Feedforward Control

Feedforward control is a control method that determines the control input by predicting the state of a system before any errors occur. This method makes it possible to detect and adjust for external factors (disturbances) within a predictable range before any changes occur in the controlled object. As a result, errors can be addressed before they occur, enabling quick reactions to disturbances, thereby improving control accuracy, and increasing the system’s response speed. Another control method that plays an important role is feedback control, which measures the difference (deviation) between the measured value and the target value of the controlled object and determines the control input based on that difference. Both feedforward control and feedback control are essential elements in control systems.

However, while feedforward control can achieve high control accuracy and fast system response speeds if predictions are accurate, it also has limitations.
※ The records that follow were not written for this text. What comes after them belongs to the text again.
Calculated properties

optB88-vdW run on iridium triarsenide (space group #204) finished: formation energy = -0.39 eV/atom
revTPSS run on enargite-type copper thiophosphate finished: formation energy = -0.16 eV/atom
optB88-vdW run on FeSi-type PtAl finished: formation energy = -1.06 eV/atom; vs measured: formation enthalpy = -47.95 kcal/mol, or -1.04 eV/atom (298 K)
DFT-r2SCAN run on sodium metaborate (space group #167) finished: formation energy = -2.44 eV/atom; vs measured: formation enthalpy = -977 kJ/mol (298 K)
MACE-MPA-0 (a learned potential that was trained on PBE), at its own relaxed structure and not DFT's run on Hf5Sn3 (space group #193) finished: formation energy = -0.39 eV/atom
r²SCAN-L run on dinickel boride (space group #140) finished: formation energy = -0.25 eV/atom; vs measured: formation enthalpy = -63.8 kJ/mol (tetragonal, 298 K)
BEEF-vdW run on spinel cadmium indate finished: formation energy = -1.46 eV/atom
B3LYP run on Na2CdGe2Se6 (space group #9) (remark: it relaxed far from the starting structure) finished: formation energy = -0.73 eV/atom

Computed values

rocksalt SrS, +1.6% uniaxial strain along [111] / mBEEF / energy relative to the unstrained cell 1.412 meV/atom / uniaxial stress, positive in tension 1.178 GPa
NaLiMgSe2 [I-4m2] / LDA / volume 21.7 Å³ per atom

Simulation summary

compound & symmetry & functional & computed bandgap energy [eV] \\
\hline
CdMgSr & P-62m & DFT-r2SCAN & 0.00 \\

When predictions are inaccurate or when external factors affecting the system cannot be predicted, feedforward control may not function effectively. For this reason, it is common to use feedforward control in combination with feedback control.
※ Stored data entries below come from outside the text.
formula & symmetry & system & method & remark & conduction band minimum below the vacuum level [eV] \\
\hline
Cd3Mg2Te5 (1 0 0) & No. 5 & 20.4 Å thick film & HSE & - & 4.05 \\
Ag2PdSnF8 & P-1 & (110) surface, 7.5 Å film & vdW-DF-cx & - & 5.61 \\
Sc2CF2 & No. 166 & nanosheet, N = 2 layers & vdW-DF3-opt1 & - & 4.26 \\
SnSiGe2 (1 1 0) & No. 44 & film thickness: 11.8 Å, termination: H & vdW-DF & - & 3.54 \\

The diagram shows how feedforward control works. Unlike feedback control, it does not form a loop, and the signal flow moves in one direction, which is why it is also known as open-loop control.
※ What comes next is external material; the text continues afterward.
According to r²SCAN+rVV10, a single Pd adatom on a pseudomorphic Pd overlayer one atomic layer thick on Cu(111) (remark: this method missed its lab check on metal adatoms; the adatom is metastable, as it's lower once it enters or rearranges the surface; the added element's arrangement is assumed) has a ΔE$_{ads}$ from the free atom (negative = exothermic) of -3.226 eV.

Feedforward control is used in various fields. Here are some specific examples of using feedforward control:

• ① Temperature control systems, such as those used in air conditioning equipment

In temperature control systems used in air conditioning equipment, external factors such as changes in outside temperature and the activity level of people indoors (heat generation) act as disturbances, affecting the indoor temperature. By utilizing feedforward control, it is possible to predict outside temperatures and human activity and adjust the output of the air conditioning system in advance, thereby preventing sudden changes in room temperature and maintaining a stable indoor environment.



• ② Robot arm position control systems

In position control systems for robot arms, external forces and torques (such as loads or vibrations) applied during the machine’s operation can cause variations in the arm’s position. By using feedforward control, it is possible to predict loads and external forces in advance and correct the arm’s movement accordingly.



• ③ Temperature control systems for electric instant water heaters

In temperature control systems for electric instant water heaters, disturbances such as fluctuations in water supply, water pressure, and flow rate during use can affect the outlet water temperature. By using feedforward control, input information such as current water temperature and flow rate can be used in advance to adjust the heater output. This allows you to get hot water at the right temperature in a short time.

In this way, feedforward control improves the accuracy of the control itself and speeds up the system’s response, making the control more efficient and environmentally friendly.